■ **Problem to work on**
Using the page about Python on Triton, please give short answers to these questions.
1. What are the two main versions of Python?
2. From where does pip install?
3. Which company's Python distribution is Anaconda?

■ **Passage provided**
Python

Python is widely used programming language where we have installed all basic packages on every node. Yet, python develops quite fast and the system provided packages are ofter not complete or getting old.

Python distributions

  Python to use How to install own packages
Most of the use cases, but sometimes different versions of modules needed Anaconda 2/3 conda environment + conda
Simple programs with common packages, not switching between Pythons often Anaconda 2/3 pip install --user
Special advanced cases. Python from module system virtualenv + pip install

There are two main versions of Python: 2 and 3. There are also different distributions: The “regular” CPython, Anaconda (a package containing CPython + a lot of other scientific software all bundled togeter), PyPy (a just-in-time compiler, which can be much faster for some use cases). Triton supports all of these.

  • For general scientific/data science use, we suggest that you use Anaconda. It comes with the most common scientific software included, and is reasonably optimized.
  • There are many other “regular” CPython versions in the module system. These are compiled and optimized for Triton, and are highly recommended. The default system Python is old and won’t be updated.
  • PyPy is still mainly for advanced use (it can be faster under certain cases, but does not work everywhere). It is available in a module.

Quickstart

Use module load anaconda2 or module load anaconda3 to get a modern Python.

If you have simple needs, use pip install –user to install packages. For complex needs, use anaconda + conda environments to isolate your projects.

Install your own packages easily

Installing your own packages with pip install won’t work, since it tries to install globally for all users. Instead, you should do this (add -user) to install the package in your home directory (~/.local/lib/pythonN.N/):

pip install --user $package_name

This is quick and effective best used for leaf packages without many dependencies and if you don’t switch Python modules often.

Warning! If you do this, then the module will be shared among all your projects. It is quite likely that eventually, you will get some incompatibilities between the Python you are using and the modules installed. In that case, you are on your own (simple recommendation is to remove all modules from ~/.local/lib/pythonN.N and reinstall). If you get incompatible module errors, our first recommendation will be to remove everything installed this way and use conda/virtual environments instead. It’s not a bad idea to do this when you switch to environments anyway.

Note: pip installs from the Python Package Index.

Anaconda and conda environments

Anaconda is a Python distribution by Continuum Analytics. It is nothing fancy, they just take a lot of useful scientific packages and put them all together, make sure they work, and do some sort of optimization. They also include most of the most common computing and data science packages. It is also all open source, and is packaged nicely so that it can easily be installed on any major OS.

■ **Data extract**
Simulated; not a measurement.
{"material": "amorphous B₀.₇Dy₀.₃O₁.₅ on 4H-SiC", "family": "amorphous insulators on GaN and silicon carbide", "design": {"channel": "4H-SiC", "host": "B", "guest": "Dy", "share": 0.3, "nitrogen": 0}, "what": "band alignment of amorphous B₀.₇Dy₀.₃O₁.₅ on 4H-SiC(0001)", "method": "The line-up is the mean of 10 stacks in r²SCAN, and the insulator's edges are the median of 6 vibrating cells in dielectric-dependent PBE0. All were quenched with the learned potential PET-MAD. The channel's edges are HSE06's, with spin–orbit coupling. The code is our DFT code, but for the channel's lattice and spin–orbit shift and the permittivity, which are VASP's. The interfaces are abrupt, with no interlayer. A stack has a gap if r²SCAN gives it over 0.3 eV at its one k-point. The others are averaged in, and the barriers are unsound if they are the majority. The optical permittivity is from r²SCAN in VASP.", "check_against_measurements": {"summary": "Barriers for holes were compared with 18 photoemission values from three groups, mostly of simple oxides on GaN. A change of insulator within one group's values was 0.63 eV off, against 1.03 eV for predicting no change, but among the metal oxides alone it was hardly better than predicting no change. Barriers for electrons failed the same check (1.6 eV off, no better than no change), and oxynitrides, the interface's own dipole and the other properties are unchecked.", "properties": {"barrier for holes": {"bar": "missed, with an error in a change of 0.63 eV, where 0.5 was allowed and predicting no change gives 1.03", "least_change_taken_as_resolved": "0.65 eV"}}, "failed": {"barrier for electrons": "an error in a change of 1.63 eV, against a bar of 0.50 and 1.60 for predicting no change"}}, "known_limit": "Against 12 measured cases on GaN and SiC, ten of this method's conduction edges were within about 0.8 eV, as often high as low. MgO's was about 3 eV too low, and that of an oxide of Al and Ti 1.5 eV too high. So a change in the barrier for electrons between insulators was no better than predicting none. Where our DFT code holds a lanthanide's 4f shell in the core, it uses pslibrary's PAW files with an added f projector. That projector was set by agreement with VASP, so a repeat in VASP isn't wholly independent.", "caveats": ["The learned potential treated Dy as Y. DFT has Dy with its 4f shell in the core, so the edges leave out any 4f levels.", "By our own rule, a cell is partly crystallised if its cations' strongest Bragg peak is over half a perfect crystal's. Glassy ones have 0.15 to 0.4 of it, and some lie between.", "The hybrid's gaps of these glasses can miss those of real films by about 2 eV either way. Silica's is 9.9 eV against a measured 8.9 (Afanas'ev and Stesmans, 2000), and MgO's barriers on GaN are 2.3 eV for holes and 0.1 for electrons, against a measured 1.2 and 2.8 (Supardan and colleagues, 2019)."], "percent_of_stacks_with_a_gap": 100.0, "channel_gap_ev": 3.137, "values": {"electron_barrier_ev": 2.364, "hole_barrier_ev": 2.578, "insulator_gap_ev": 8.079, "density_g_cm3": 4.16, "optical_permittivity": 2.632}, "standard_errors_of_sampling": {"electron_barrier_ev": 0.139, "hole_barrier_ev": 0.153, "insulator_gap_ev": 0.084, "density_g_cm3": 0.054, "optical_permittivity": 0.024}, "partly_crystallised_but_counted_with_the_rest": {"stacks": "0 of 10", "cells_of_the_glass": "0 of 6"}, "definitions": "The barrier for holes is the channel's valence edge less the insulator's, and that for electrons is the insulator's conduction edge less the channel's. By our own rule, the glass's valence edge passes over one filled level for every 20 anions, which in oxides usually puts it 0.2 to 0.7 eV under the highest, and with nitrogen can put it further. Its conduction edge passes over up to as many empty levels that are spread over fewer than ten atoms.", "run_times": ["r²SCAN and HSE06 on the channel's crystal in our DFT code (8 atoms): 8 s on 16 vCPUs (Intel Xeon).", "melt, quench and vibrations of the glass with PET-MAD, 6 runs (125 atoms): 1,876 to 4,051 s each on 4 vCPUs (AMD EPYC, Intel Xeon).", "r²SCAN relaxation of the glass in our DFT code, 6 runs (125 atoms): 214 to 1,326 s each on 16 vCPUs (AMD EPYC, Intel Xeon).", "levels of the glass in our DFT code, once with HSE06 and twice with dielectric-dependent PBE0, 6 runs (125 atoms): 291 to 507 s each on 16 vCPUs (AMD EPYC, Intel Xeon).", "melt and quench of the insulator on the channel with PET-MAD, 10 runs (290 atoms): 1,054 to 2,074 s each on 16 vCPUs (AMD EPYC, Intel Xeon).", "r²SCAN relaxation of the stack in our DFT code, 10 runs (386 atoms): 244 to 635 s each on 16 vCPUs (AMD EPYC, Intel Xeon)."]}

■ **Your response**
1. Python 2 and 3.
2. The Python Package Index.
3. Continuum Analytics.